Synthesis, structure, and magnetic properties of the layered copper(II) oxide Na2Cu2TeO6

A new quaternary layered transition-metal oxide, Na2Cu2TeO6, has been synthesized under air using stoichiometric (with respect to the cationic elements) mixtures of Na2CO3, CuO, and TeO2. Na2Cu2TeO6 crystallizes in the monoclinic space group C2/m with a = 5.7059(6) angstrom, b = 8.6751(9) angstrom, c = 5.9380(6) angstrom, beta = 113.740(2)degrees, V= 269.05(5) angstrom(3), and Z = 2, as determined by single-crystal X-ray diffraction. The structure is composed (2)(infinity)[Cu2TeO6] layers with the Na atoms located in the octahedral voids between the layers. Na2Cu2TeO6 is a green nonmetallic compound, in agreement with the electronic structure calculation and electrical resistance measurement. The magnetic susceptibility shows Curie-Weiss behavior between 300 and 600 K with an effective moment of 1.85(2) mu(B)/Cu-II and Theta(c) = -87(6) K. A broad maximum at 160 K is interpreted as arising from short-range one-dimensional antiferromagnetic correlations.

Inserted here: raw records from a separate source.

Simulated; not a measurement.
{"formula": "ZnScInTe3", "space_group": "Pnma", "property": "orbital make-up of the electronic states", "method": {"name": "r²SCAN+rVV10, with Löwdin's projections of the states", "program": "our DFT code", "known_error": "In our tests on 61 crystals, our DFT code and VASP agreed within 0.05 eV on a centre and 1 point on a share nine times in ten, but another choice of orbitals often changes a share by 10 to 60% of itself, and typically moves a centre by 0.1 eV, or by 0.3 for an early metal's d and 0.7 for a metal's p."}, "notes": ["Our DFT code projects the states on free atoms' orbitals, made orthogonal by Löwdin's method, and our own script averages over energy, so counts and shares are approximate.", "A shell's centre is the mean energy of the middle 80% of its filled states, over all its element's atoms, and its marks are the means around their 10% and 90% points. Its count includes its share of the bonds, so a formally empty shell has one too.", "In our tests against measurement (in arXiv:1505.05245 and arXiv:2007.11150), r²SCAN put the d states of Zn and Cd 1.6 to 3.2 eV too high.", "Energies are from the valence-band top, and states are counted down to −17 eV. A shell may have gaps between its marks, so its centre is a mean and needn't be a level. Weight in a distant band can pull a mark far out, and the centre too.", "The shares of the highest filled and the lowest empty state are means over any states that are degenerate with them. Those within 0.3 eV can differ, since a flatter band nearby can outweigh that state.", "The rest of the states lies in shells that aren't named, such as most elements' outer s, or in no orbital, as between the atoms. Most metals' empty p shells aren't projected on, so their neighbours' counts and shares take in part of that weight.", "The d shell of Sc is wide enough to take in part of the neighbours' states, so its weight in the filled states can be too high.", "These states are calculated without spin–orbit coupling, which would split In 5p and Te 5p.", "The remaining notes are on the crystal's structure and ground state.", "Without spin–orbit coupling, a narrow gap in r²SCAN+rVV10 of a compound of Sb, Te, Hg or Tl can be too wide as well as too narrow."], "structure": {"cell": {"a": 11.029, "b": 4.194, "c": 14.915}, "sites": [["Zn", "4c", 0.2454, 0.25, 0.2149], ["Sc", "4c", 0.0069, 0.25, 0.749], ["In", "4c", 0.2588, 0.25, 0.5076], ["Te", "4c", 0.0475, 0.25, 0.1173], ["Te", "4c", 0.2562, 0.25, 0.8254], ["Te", "4c", 0.4406, 0.25, 0.1153]], "relaxed_in": "r²SCAN+rVV10", "starting_structure": "a calculated one from the Open Quantum Materials Database"}, "values": {"filled_shells": {"Zn 3d": {"electrons_per_atom": 10.0, "centre_eV": -7.56, "lower_mark_eV": -7.7, "upper_mark_eV": -7.5}, "Sc 3d": {"electrons_per_atom": 1.7, "centre_eV": -2.55, "lower_mark_eV": null, "upper_mark_eV": -1.1}, "In 5s": {"electrons_per_atom": 1.9, "centre_eV": -3.67, "lower_mark_eV": -5.9, "upper_mark_eV": -0.8}, "In 5p": {"electrons_per_atom": 1.1, "centre_eV": null, "lower_mark_eV": null, "upper_mark_eV": -1.8}, "Te 5s": {"electrons_per_atom": 1.8, "centre_eV": -11.34, "lower_mark_eV": -12.0, "upper_mark_eV": -8.3}, "Te 5p": {"electrons_per_atom": 4.7, "centre_eV": -2.75, "lower_mark_eV": -5.1, "upper_mark_eV": -1.2}}, "shares_within_0.3_eV_of_the_valence_band_top_percent": {"Te 5p": 61, "In 5s": 25, "Sc 3d": 6, "Te 5s": 2, "In 5p": 1, "the rest": 4}, "shares_within_0.3_eV_of_the_conduction_band_bottom_percent": {"Sc 3d": 68, "In 5p": 14, "Te 5p": 7, "Te 5s": 1, "In 5s": 1, "the rest": 10}, "shares_of_the_highest_filled_state_percent": {"Te 5p": 67, "In 5s": 25, "Te 5s": 2, "Sc 3d": 2, "the rest": 4}, "shares_of_the_lowest_empty_state_percent": {"Sc 3d": 48, "In 5p": 29, "Te 5p": 8, "the rest": 15}}, "ground_state": {"method": "r²SCAN+rVV10", "program": "our DFT code", "energy_above_hull_meV_per_atom": 40, "magnetic_order": "none"}, "notes_on_the_results": {"notes": ["Part of In 5p lies far down, among the s bands, which pull its lower mark down to −11.5 eV, and can pull its centre too, which comes out at −4.82 eV, so neither is given as a value.", "Part of Sc 3d lies far down, among the s bands, which pull its lower mark down to −7.4 eV, so that isn't given as a value."]}, "run_times": {"this_property": ["Our DFT code, r²SCAN+rVV10 single point with density of states (24 atoms, 63 k-points, 260-point k-mesh for the density of states): 1.7 min on 16 vCPUs (AMD EPYC)."]}}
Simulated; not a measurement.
{"formula": "CaAl2Se4", "space_group": "Cccm", "property": "relaxed structure and formation energy", "method": {"name": "r²SCAN+rVV10", "program": "dft", "known_error": "On compounds with a large volume per atom in our tests, it missed measured formation enthalpies by 0.06 eV per atom and volumes by 1.7% on average. Its competing phases and elements may have used any of our builds. Put on one zero, their energies agreed within 0.13 meV per atom in nine of ten, but about one magnetic run in fifty ended in another state."}, "notes": ["A learned potential took the relaxation's first steps, and DFT finished it. No distortion of lower symmetry was looked for, except any that an order of spins or orbitals brings, so the crystal may be unstable against one.", "The hull is built from a list of measured and predicted phases of these elements, in the same method. Most of those were relaxed by a learned potential and then loosely by DFT, which in a few left the potential's cell as it was.", "A label such as Se1 counts that element's sites, in the structure's order.", "The formation energy is relative to fcc Ca, fcc Al and trigonal Se.", "The relaxed crystal is itself among the listed phases, one from the Materials Project.", "The gap in r²SCAN+rVV10 is typically 20 to 30% too narrow, by our tests."], "structure": {"cell": {"a": 6.209, "b": 10.594, "c": 10.605}, "sites": [["Ca", "4a", 0, 0, 0.25], ["Al", "8l", 0.0013, 0.2613, 0], ["Se", "8k", 0.25, 0.25, 0.1724], ["Se", "8l", 0.2327, 0.9215, 0]], "relaxed_in": "r²SCAN+rVV10", "before_relaxation": {"source": "a calculated one from the Materials Project", "space_group": "Cccm", "cell": {"a": 6.221, "b": 10.7, "c": 10.708}, "sites": [["Ca", "4a", 0, 0, 0.25], ["Al", "8l", 0.0012, 0.2614, 0], ["Se", "8k", 0.25, 0.25, 0.1705], ["Se", "8l", 0.2318, 0.9196, 0]]}}, "values": {"formation_energy_eV_per_atom": -1.395, "energy_above_hull_meV_per_atom": 6, "cohesive_energy_eV_per_atom": 4.32, "band_gap_eV": 3.48, "gap_is_direct": false, "least_direct_gap_eV": 3.59, "density_g_per_cm3": 3.9, "volume_Å3_per_atom": 24.91, "magnetic_order": "none", "dimensions_of_bonding": 3, "is_polar": false, "nearest_neighbours_Å": {"Al–Se": 2.38, "Ca–Se": 3.13}, "neighbours": {"Ca": "8 Se (4 at 3.13 and 4 at 3.18 Å)", "Al": "4 Se (1 at 2.38, 2 at 2.40 and 1 at 2.42 Å) [AlSe₄ tetrahedron, angles 99 to 119°]", "Se1": "2 Al at 2.40 Å (81° apart) and 2 Ca at 3.18 Å", "Se2": "2 Al at 2.38 and 2.42 Å (81° apart) and 2 Ca at 3.13 Å"}, "shortest_distances_of_other_pairs_Å": {"Al–Al": 3.1, "Ca–Al": 3.83}, "lowest_mixture_of_other_formulas": [{"formula": "Al2Se3", "space_group": "Pnma", "share_of_atoms": 0.714, "formation_energy_eV_per_atom": -0.996, "structure_is_by_analogy": true}, {"formula": "CaSe", "space_group": "Fm-3m", "share_of_atoms": 0.286, "formation_energy_eV_per_atom": -2.337, "structure_is_from": "the Materials Project"}], "energy_above_that_mixture_meV_per_atom": -16}, "notes_on_the_results": {"notes": ["Through its 8 Se, Ca shares edges with 2 Ca and 4 Al, and corners with 4 Ca and 8 Al. Through its 4 Se, Al shares edges with 2 Ca and 2 Al, and corners with 4 Ca.", "The crystal lies 6 meV per atom above another structure of this formula, one from OQMD in space group Fddd. That structure has a formation energy of −1.400 eV per atom and 24.9 Å³ per atom, and is listed with 56 atoms in its primitive cell. On its own mesh of k-points, that structure's gap is 3.4 eV in r²SCAN+rVV10.", "The Al₂Se₃ in the mixture lies 5 meV per atom below a measured form, which is in space group Cc (COD 2310488).", "No moments survive from a start with parallel spins.", "The band gap is indirect, from the zone-boundary point k = (0, 0, 0.5) to a point near k = (0.52, 0, 0). The least direct gap lies at a point near k = (0, 0, 0.33). Here k is in the reciprocal axes of the conventional cell."]}, "run_times": {"relaxation_and_ground_state": ["r²SCAN+rVV10 single point, 2 runs (14 atoms): 17 s (32 k-points, spin-polarised) and 19 s (108 k-points) on 4 vCPUs (AMD EPYC).", "r²SCAN+rVV10 relaxation (14 atoms, 32 k-points, 5 steps): 8 s on 16 vCPUs (AMD EPYC).", "r²SCAN+rVV10 single point with band energies, 2 runs (14 atoms, 32 k-points): 10 s (bands at 55 k-points) and 13 s (bands at 26 k-points) on 16 vCPUs (AMD EPYC).", "Together these used 11 vCPU-minutes."]}}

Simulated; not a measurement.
{"formula": "La2Au3Sn6", "space_group": "I4mm", "property": "relaxed structure and formation energy", "method": {"name": "r²SCAN", "program": "dft", "known_error": "On alloys and other crystals with few anions or none in our tests, it missed measured formation enthalpies by 0.05 eV per atom and volumes by 1.5% on average. Its competing phases and elements may have used any of our builds. Put on one zero, their energies agreed within 0.13 meV per atom in nine of ten, but about one magnetic run in fifty ended in another state."}, "notes": ["A learned potential took the relaxation's first steps, and DFT finished it. No distortion of lower symmetry was looked for, except any that an order of spins or orbitals brings, so the crystal may be unstable against one.", "The values with spin–orbit coupling rest on a further run, with no atom moved. All the others leave it out.", "The hull is built from a list of measured and predicted phases of these elements, in the same method. Most of those were relaxed by a learned potential and then loosely by DFT, which in a few left the potential's cell as it was.", "In our tests the cohesive energies of 22 transition metals missed by 0.4 eV per atom on average, and a compound carries its elements' errors in proportion.", "The states at the Fermi level are averaged over about 0.1 eV.", "A label such as La1 counts that element's sites, in the structure's order.", "The formation energy is relative to double hcp La, fcc Au and grey Sn.", "r²SCAN puts grey tin, the reference for Sn, about 0.1 eV per atom too far below white tin, the metal (against the real difference in Mehl et al., arXiv:2010.07168). So a metal's formation energy can be about 0.1 eV too high for each Sn atom, as our fit to measured intermetallics also finds, with a wide scatter. That changes its energy above the hull only where elemental Sn is a competing phase."], "values": {"formation_energy_eV_per_atom": -0.533, "energy_above_hull_meV_per_atom": 40, "cohesive_energy_eV_per_atom": 3.96, "band_gap_eV": 0.0, "states_at_fermi_level_per_eV_per_atom": 0.42, "unenhanced_sommerfeld_coefficient_mJ_per_K2_per_mol_of_atoms": 1.0, "density_g_per_cm3": 9.19, "volume_Å3_per_atom": 25.98, "magnetic_order": "none", "formation_energy_with_spin_orbit_eV_per_atom": -0.541, "band_gap_with_spin_orbit_eV": 0.0, "states_at_fermi_level_with_spin_orbit_per_eV_per_atom": 0.43, "dimensions_of_bonding": 3, "is_polar": true, "nearest_neighbours_Å": {"Au–Sn": 2.63, "Sn–Sn": 2.89, "La–Sn": 3.35}, "neighbours": {"La1": "8 Sn (4 at 3.47 and 4 at 3.74 Å) and 8 Au (4 at 3.53 and 4 at 3.55 Å) [1 more Sn at 4.39 Å]", "La2": "8 Sn (4 at 3.35 and 4 at 3.41 Å) and 4 Au at 3.40 Å [distorted cuboctahedron; 1 more Sn at 4.00 Å]", "Au1": "5 Sn (1 at 2.63 and 4 at 2.77 Å) and 4 La at 3.53 Å", "Au2": "4 Sn (2 at 2.73 and 2 at 2.84 Å), 4 Au at 3.24 Å and 4 La (2 at 3.40 and 2 at 3.55 Å)", "Sn1": "5 Au (1 at 2.63 and 4 at 2.73 Å) and 4 La at 3.47 Å [1 more La at 4.00 Å]", "Sn2": "4 Au at 2.84 Å and 4 La at 3.35 Å", "Sn3": "2 Au at 2.77 Å, 5 Sn (1 at 2.89 and 4 at 3.24 Å) and 2 La at 3.74 Å", "Sn4": "5 Sn (1 at 2.89 and 4 at 3.24 Å) and 2 La at 3.41 Å"}, "lowest_mixture_of_other_formulas": [{"formula": "LaAu2Sn2", "space_group": "P2_1/m", "share_of_atoms": 0.455, "formation_energy_eV_per_atom": -0.669, "structure_is_from": "our own calculations"}, {"formula": "LaAuSn", "space_group": "P6_3mc", "share_of_atoms": 0.273, "formation_energy_eV_per_atom": -0.956, "structure_is_from": "the Materials Project"}, {"formula": "Sn", "share_of_atoms": 0.273}], "energy_above_that_mixture_meV_per_atom": 31}, "measured": ["Measured on La2Au3Sn6 (La2Zn3Ge6 type, Cmcm): Sommerfeld coefficient 0.107 mJ/(K²·mol of atoms) (polycrystal, from C/T fit at 0.4-4 K, specific heat).", "Measured on La2Au3Sn6 (La2Zn3Ge6 type, Cmcm): band gap 0 eV (a metal, no gap)."], "structure": {"cell": {"a": 4.586, "c": 27.178}, "sites": [["La", "2a", 0, 0, 0], ["La", "2a", 0, 0, 0.3076], ["Au", "2a", 0, 0, 0.5513], ["Au", "4b", 0, 0.5, 0.4001], ["Sn", "2a", 0, 0, 0.4547], ["Sn", "2a", 0, 0, 0.8386], ["Sn", "4b", 0, 0.5, 0.1086], ["Sn", "4b", 0, 0.5, 0.2148]], "relaxed_in": "r²SCAN", "before_relaxation": {"source": "a calculated one, made by putting other elements into a structure from the Materials Project or the Crystallography Open Database and relaxing it with the learned potential PET-OMat", "space_group": "I4mm", "cell": {"a": 4.668, "c": 26.742}, "sites": [["La", "2a", 0, 0, 0], ["La", "2a", 0, 0, 0.3093], ["Au", "2a", 0, 0, 0.5515], ["Au", "4b", 0, 0.5, 0.3988], ["Sn", "2a", 0, 0, 0.453], ["Sn", "2a", 0, 0, 0.8345], ["Sn", "4b", 0, 0.5, 0.1092], ["Sn", "4b", 0, 0.5, 0.2182]]}}, "notes_on_the_results": {"notes": ["The crystal lies 40 meV per atom above another structure of this formula, one built by analogy with a form of La₂Zn₃Ge₆, in space group Cmcm. That structure has a formation energy of −0.574 eV per atom and 25.7 Å³ per atom, and is listed with 22 atoms in its primitive cell. On its own mesh of k-points, that structure's gap is zero in r²SCAN.", "No lower state came from starting with parallel spins."]}, "run_times": {"relaxation_and_ground_state": ["r²SCAN single point, 5 runs (11 atoms): from 12 s (128 k-points, light settings) to 48 s (128 k-points, spin-polarised, light settings) on 4 vCPUs (Intel Xeon), summing to 2.4 min.", "r²SCAN relaxation (11 atoms, 128 k-points, 6 steps): 62 s on 4 vCPUs (Intel Xeon Platinum 8488C).", "r²SCAN single point with band energies (11 atoms, 144 k-points, bands at 87 k-points): 58 s on 4 vCPUs (Intel Xeon 6975P-C).", "r²SCAN single point with density of states (11 atoms, 147 k-points, 1,176-point k-mesh for the density of states): 72 s on 4 vCPUs (Intel Xeon Platinum 8488C).", "r²SCAN+SOC single point with density of states (11 atoms, 147 k-points, 1,176-point k-mesh for the density of states): 3.8 min on 4 vCPUs (Intel Xeon 6975P-C).", "Together these used 38 vCPU-minutes."]}}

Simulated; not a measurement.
{"formula": "Ba2RhIrN2", "space_group": "Pmmm", "property": "optical response and colour of a metal", "method": {"name": "r²SCAN", "program": "dft", "known_error": "In our tests on 21 metals, its reflectance near 633 nm missed the measured one by 4 percentage points in the median, but by 19 to 28 in copper, TiN and AuAl₂, and in an earlier test by 38 in VN."}, "notes": ["The spectrum is that of independent particles, without local fields or spin–orbit coupling. The free electrons' damping isn't calculated, but taken as 0.1 eV. The transitions between bands are smeared by 0.1 eV, and their lifetimes, which would smooth peaks and dips, are left out.", "A reflectance is a flat surface's at normal incidence, and the colour is that of its mirror reflection in daylight. They and ε are means over polarisations. The film is free-standing and has that mean ε, and the sunlight is AM1.5G. The sphere is far smaller than the wavelength, and a value for a range is a mean over photon energy. The dip is the lowest clear local minimum from 390 to 750 nm, and its place is only rough.", "The lowest plasmon is taken as the first energy at which ε₁ rises through zero with an ε₂ under 2, or under 5 if that zero is sharp. The strongest peak of energy loss can lie far higher. Over 8 eV ε₁ often grazes zero, so the plasmon can be many eV wide, and another zero could have counted. Its energy hasn't been tested against measurement."], "caution": "The crystal's structure or ground state is in some doubt; see the notes after the results.", "structure": {"cell": {"a": 3.768, "b": 3.81, "c": 8.635}, "sites": [["Ba", "2q", 0, 0, 0.2473], ["Rh", "1f", 0.5, 0.5, 0], ["Ir", "1h", 0.5, 0.5, 0.5], ["N", "1b", 0.5, 0, 0], ["N", "1g", 0, 0.5, 0.5]], "relaxed_in": "r²SCAN", "starting_structure": "a calculated one from the Open Quantum Materials Database"}, "values": {"unscreened_plasma_energy_of_free_electrons_eV": 5.01, "least_unscreened_plasma_energy_over_polarisations_eV": 1.32, "polarisation_of_plasmon_and_onset": "along a", "lowest_plasmon_eV": 11.21, "interband_onset_eV": null, "reflectance_percent": {"450 nm": 34, "550 nm": 38, "633 nm": 47, "650 nm": 50}, "permittivity_at_633_nm": {"ε1": -0.31, "ε2": 4.5}, "dip_in_reflectance": {"wavelength_nm": 470, "reflectance_percent": 33}, "interband_ε2": {"0.5 eV": 15, "0.75 eV": 8.0, "1 eV": 6.5, "1.25 eV": 7.4, "1.5 eV": 8.0, "2 eV": 4.2, "3 eV": 7.1, "5 eV": 3.8}, "plasmonic_quality_−ε1/ε2_at_633_nm": 0.07, "colour_CIELAB": {"L*": 69, "a*": 4, "b*": 5, "C*": 7}, "sunlight_absorbed_by_an_opaque_piece_percent": 47, "daylight_through_a_10_nm_film_percent": 58, "width_of_hyperbolic_range_eV": 1.28, "absorption_of_a_small_sphere_in_water_um2_per_um3": {"400 to 700 nm": 28, "700 to 1350 nm": 6.1}, "mean_interband_ε2_from_800_to_2500_nm": 8.1}, "ground_state": {"method": "r²SCAN", "program": "dft", "energy_above_hull_meV_per_atom": 61, "magnetic_order": "none"}, "notes_on_the_results": {"notes": ["The free electrons' plasma energy is 5.01 eV (6.3 along a, 5.8 along b and 1.3 along c). The plasmon is given for light polarised along a, where the crystal conducts best. That polarisation's ε₁ first rises through zero at 3.83 eV, but with an ε₂ of 3.7 that is too damped to count as a plasmon. With such a loss a zero counts only if its width is under a fifth of its energy, and this one's width is 3.40 eV. The lowest zero that is sharp, or has little loss, is the plasmon at 11.21 eV.", "Up to 8 eV, the mean ε₂ of the transitions between bands has a local peak of 7.8 at 2.8 eV. For light polarised along a, the ε₂ of the transitions between bands is already over 1 at 0.3 eV, the lowest energy that is looked at, so no onset is given. A clear window, in which it stays under 1 just above the plasmon, is looked for only where the plasmon lies under 5 eV.", "At 633 nm, by axis, ε is −3.8 + 4.4i along a, −5.1 + 5.1i along b and 7.9 + 3.9i along c. Depending on the polarisation, it reflects 54% along a, 60% along b and 26% along c, a contrast of 34 points.", "Between 0.5 and 5 eV, a small sphere of it in water absorbs with its most prominent peak at 2.08 eV, where its cross-section for each volume is 31 μm² per μm³ and ε is −4.1 + 4.4i for the polarisation that absorbs most. By 5 eV that cross-section has risen further, to 54. The sphere's plasmon needs ε₁ near −3.5 and a small ε₂.", "From 0.67 eV to 1.95 eV the crystal is hyperbolic: ε₁ is negative for one polarisation and positive for another, and in both larger in size than ε₂. The loss matters least at 1.00 eV, where ε is −35 + 11i along a, −27 + 13i along b and 9.5 + 3.0i along c. Its lower end is set by the positive ε₁, and just beyond it ε is 4.3 + 4.6i along c. Its upper end is set by the negative ε₁, and just beyond it ε is −5.0 + 5.1i along b.", "The remaining notes are on the crystal's structure and ground state.", "The crystal lies 61 meV per atom above another structure of this formula, one from our own calculations in space group I4/mmm."]}, "run_times": {"this_property": ["r²SCAN single point with independent-particle optics (6 atoms, 486 k-points, 90 bands, k·p interpolation between the k-points): 80 s on 4 vCPUs (AMD EPYC)."]}}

With the aid of the technique of magnetic dimers, the short-range order was analyzed in terms of an alternating chain model, with the surprising result that the stronger intrachain coupling involves a super-superexchange pathway with a Cu-Cu separation of > 5 angstrom. The J(2)/J(1) ratio within the alternating chain refined to 0.10(1), and the spin gap is estimated to be 127 K.